The reader who pointed me to this case was concerned about the potential wider effects. They took the view that the judgment meant that a Tomlin Order settling, for instance, a disrepair counterclaim to a rent arrears possession claim, or indeed a disrepair claim where a rent arrears counterclaim was made, would mean that the tenant’s rent liability for the relevant period was extinguished.
So where there was an outstanding claim for backdated HB, or an HB appeal, for the relevant period, the tenant would lose that HB payment. If so, that would indeed be an issue in a number of cases and would make any set-off against arrears potentially problematic for the tenant. On first view, I could see that concern about this decision.
But, after an exchange of emails, and a bit of thought, I don’t agree – or at least not on the basis of the limited detail contained in the judgment. The distinction is between liability for rent and rent paid.
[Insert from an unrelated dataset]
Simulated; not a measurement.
{"material": "amorphous Hf₇₉Ti₂₁ oxide", "nominal_atomic_percent": {"Hf": 26.33, "O": 66.67, "Ti": 7.0}, "how_its_cells_were_made": "The learned potential PET-MAD-S 1.6 cooled 6 melts of about 100 atoms (starting temperature 4100 to 4400 K) at 91 to 97 K/ps, with its pressure corrected to DFT's, to 45% of their starting temperature, and then to 300 K in a few ps. VASP, in r²SCAN+rVV10 without spin, then relaxed each glass's atoms and volume at 0 K. Springs kept the hot anions from pairing. So fast a quench leaves more disorder than a real glass has, and the composition may really crystallise or unmix.", "cell": "Number 2 of 6. One cell's values scatter about the glass's.", "atoms_in_the_cell": {"Hf": 26, "O": 66, "Ti": 7}, "structure": {"method": "A learned potential's quench, last relaxed in r²SCAN+rVV10 by our DFT code.", "cubic_cell_side_angstrom": 10.62, "positions_angstrom": {"Hf": [[0.7, 4.82, 9.41], [8.95, 9.19, 9.19], [3.36, 2.08, 3.78], [5.98, 5.51, 8.48], [8.51, 6.44, 0.62], [9.98, 1.42, 4.44], [5.24, 0.96, 1.21], [1.69, 2.13, 6.98], [2.37, 5.3, 4.81], [1.19, 0.73, 1.83], [10.04, 3.99, 2.12], [5.62, 8.28, 0.31], [3.98, 3.71, 10.14], [6.88, 5.03, 5.45], [5.91, 4.81, 2.33], [7.94, 7.96, 6.39], [3.46, 7.31, 7.98], [4.93, 2.4, 7.24], [8.4, 10.36, 1.78], [3.12, 0.16, 9.37], [5.74, 10.06, 6.79], [6.32, 8.11, 3.29], [7.36, 3.13, 10.47], [10.52, 1.39, 9.59], [9.82, 7.29, 3.87], [0.25, 7.27, 7.28]], "O": [[4.81, 10.0, 10.53], [2.88, 6.6, 3.3], [9.68, 3.45, 4.06], [2.9, 9.58, 4.06], [2.13, 4.28, 0.16], [0.4, 6.03, 5.15], [4.1, 1.7, 10.3], [5.83, 3.48, 9.11], [8.41, 6.39, 5.07], [9.64, 10.44, 0.15], [10.25, 2.41, 6.45], [3.25, 2.92, 8.22], [3.68, 4.03, 3.55], [4.01, 5.38, 8.88], [1.97, 6.93, 0.91], [1.19, 4.68, 2.69], [5.9, 6.15, 3.95], [1.86, 8.34, 6.59], [1.33, 1.94, 3.49], [5.66, 1.14, 5.61], [5.52, 3.14, 1.07], [8.98, 7.42, 8.04], [7.42, 5.36, 9.86], [0.83, 0.38, 5.52], [1.39, 3.8, 5.71], [4.53, 8.56, 6.93], [10.4, 2.27, 1.09], [1.47, 0.59, 8.18], [6.76, 1.5, 7.77], [5.33, 1.46, 3.2], [8.29, 3.89, 6.44], [6.4, 9.79, 2.02], [9.94, 4.93, 0.15], [5.32, 7.36, 9.23], [2.8, 8.75, 9.4], [8.12, 1.26, 3.1], [1.49, 6.65, 8.88], [4.5, 8.21, 2.14], [5.52, 4.25, 6.67], [10.02, 7.69, 0.08], [1.7, 9.34, 1.29], [3.11, 6.07, 6.39], [8.26, 1.18, 5.56], [7.33, 9.35, 7.77], [8.37, 8.49, 2.96], [8.83, 2.69, 9.19], [1.62, 0.94, 10.54], [4.34, 5.29, 1.11], [6.62, 6.52, 6.88], [0.29, 8.86, 8.74], [9.88, 8.46, 5.73], [9.44, 6.02, 2.41], [0.76, 3.01, 8.7], [0.91, 8.26, 3.63], [3.23, 0.97, 2.06], [7.83, 4.22, 1.56], [9.32, 0.41, 8.2], [6.61, 3.61, 3.99], [7.63, 8.48, 10.62], [6.65, 6.72, 1.61], [6.59, 8.95, 5.13], [10.21, 10.61, 2.92], [4.34, 0.46, 7.83], [3.35, 2.03, 5.79], [10.45, 5.24, 7.53], [7.24, 1.2, 0.55]], "Ti": [[2.57, 5.46, 1.73], [1.4, 9.33, 5.15], [2.67, 8.38, 2.65], [6.8, 1.78, 4.29], [8.45, 1.88, 7.38], [10.13, 4.29, 5.92], [1.18, 8.21, 10.34]]}}, "density": {"method": "The volume that VASP's r²SCAN+rVV10 gave after the learned potential's quench.", "known_error": "It was 4% from the measured density (root mean square) in 45 oxide glasses and dense films.", "g_per_cm3": 8.36}, "thermal_conductivity": {"method": "Calculated by the harmonic theory of Allen and Feldman, in r²SCAN+rVV10 without spin, by our plane-wave PAW DFT code. That relaxed the cell's atoms again at its volume, to 0.003 eV/Å, and found its force constants by perturbation theory, at 500 eV and Γ. They were interpolated to 4×4×4 wavevectors, with the long-ranged forces of the Born charges. A mode's diffusivity sums its couplings to the others by the heat flux, and we gave that sum's delta function a Gaussian's standard deviation of 1.2 meV, which is four spacings of the lower half of the modes. The modes have Bose–Einstein statistics, and the structure is frozen at every temperature. Anharmonicity, the long free paths of sound waves, any electrons' heat and a film's interfaces are left out.", "known_error": "It usually reads low, and it failed its check on films. For about 55 bulk oxide glasses at room temperature, it gave a median 0.8 of the measured value, and 0.65 to 1.1 for eight in ten. About a quarter of those were measured as diffusivities, which we multiplied by our own heat capacities. For 19 oxide and nitride films the median was 0.8 too, but that range was 0.5 to 1.6, and it predicted the changes between one laboratory's films no better than assuming none. In–Zn and In–Ga–Zn oxides read 0.45 to 0.75, and no oxide of Hf or Zr could be checked. Other temperatures are nearly unchecked, and the cold values can be much lower still, as Si₃N₄'s was at 100 K.", "cautions": ["Some of these results are doubtful; see the notes after them."], "at_300_k_w_per_m_k": 0.888, "along_x_y_and_z_at_300_k_w_per_m_k": [0.887, 0.875, 0.903], "by_temperature_w_per_m_k": {"100 K": 0.411, "150 K": 0.584, "200 K": 0.718, "250 K": 0.817, "300 K": 0.888, "400 K": 0.979, "500 K": 1.03, "600 K": 1.06}, "notes_on_the_results": {"cautions": ["In this cell, the Bragg reflections are near or over our limit for a glass, so there may be some crystalline order."]}}, "dielectric_response": {"method": "Perturbation theory in r²SCAN+rVV10 by our DFT code, on a shifted 2×2×2 mesh, with the ions' part from the harmonic modes at Γ. One soft mode can dominate that part in a cell.", "known_error": "These weren't themselves checked against measurements. In 356 oxide cells both constants were a median 2% above those of a method in VASP, whose static constant erred by about 25% against measured oxides. That one was 1.6 to 1.8 times too high for five of nine films with much La or Zr, and only 0.4 to 0.6 of the four highest measured constants, those of Nb₂O₅, SrTa₂O₆, LaLuO₃ and a bismuth borate.", "electronic_dielectric_constant": 4.63, "static_dielectric_constant": 21.7, "mean_born_charges_e": {"Hf": 5.13, "O": -2.56, "Ti": 5.04}}, "run_times": ["r²SCAN+rVV10 relaxation, perturbation theory with a field and Allen–Feldman sums in our DFT code (99 atoms): 793 s on 16 vCPUs (AMD EPYC)."]}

I strongly suspect that the terms of the Tomlin as drafted were the cause of the problem.
For instance, the typical phrasing I’d use in a rent arrears set off situation in the Schedule to a Tomlin (shorn of irrrelevant bits) would be:
L to pay T £X by:
i) paying £(amount of current arrears) to T’s rent account
ii) paying £(balance) to T’s solicitors
What this makes clear is that T’s rent liability remains, but that a payment has been made to the rent account as part of the settlement. Just as T’s payments to the rent account wouldn’t extinguish T’s liability for rent for that period (and hence HB entitlement) neither would a payment to the rent account by anyone else, including L.
In RH’s case, the open order dismissed the claim for possession and rent arrears, as well as RH’s counterclaim (rather raising the question of what proceedings were then in existence to be stayed). But the key bit is that the Schedule apparently stated as a standalone term:
‘RH to pay LL £1.00 on vacating the premises, in full and final settlement of all claims against the tenant under the tenancy including all arrears of rent.’
Unless there were any interlinked terms in the Schedule, and from the judgment it does not appear that this was the case, it seems that the contractual valuation of the arrears in the Tomlin was therefore £1 (or possibly less, depending on the other ‘claims under the tenancy’). Thus, given that RH had paid no rent during the relevant period, the rent liability for that time was indeed £1, as Judge Lane would have decided, given the chance.
If that term in the Schedule had instead stated something like ‘In full and final settlement of rent arrears of £(rent under tenancy agreement not paid), RH to vacate property and pay £1’, then, in my view at least, the rent liability would not have been extinguished in the way Judge Lane considered. The rent liability would remain but some other form of consideration would have been accepted in payment of it.
So the lesson, if there is one, is to be careful with drafting a Tomlin order and schedule, and most certainly if your client may potentially get an HB backpayment. Make sure you aren’t accidentally wiping out rent liability, but rather expressly setting off a payment – or at least some form of consideration – against the full amount of rent arrears (or as much of it as the claim/counterclaim covers).
Of course, in this particular example of drawing room farce, the HB was paid anyway, by an order Judge Lane clearly made through gritted teeth, and LL did rather better out of the settlement than s/he may have expected. On a properly drafted Tomlin, in my view, LL would have accepted consideration in satisfaction of the actual arrears, the rent liability would have persisted and RH would have got the HB.
But I could well be wrong. The judgment doesn’t give enough detail of the Tomlin to be sure. Suffice it to say that if a client is refused an HB backpayment on the basis that one of my Tomlins has extinguished their rent liability, that looks like an appeal as far up the line as it takes.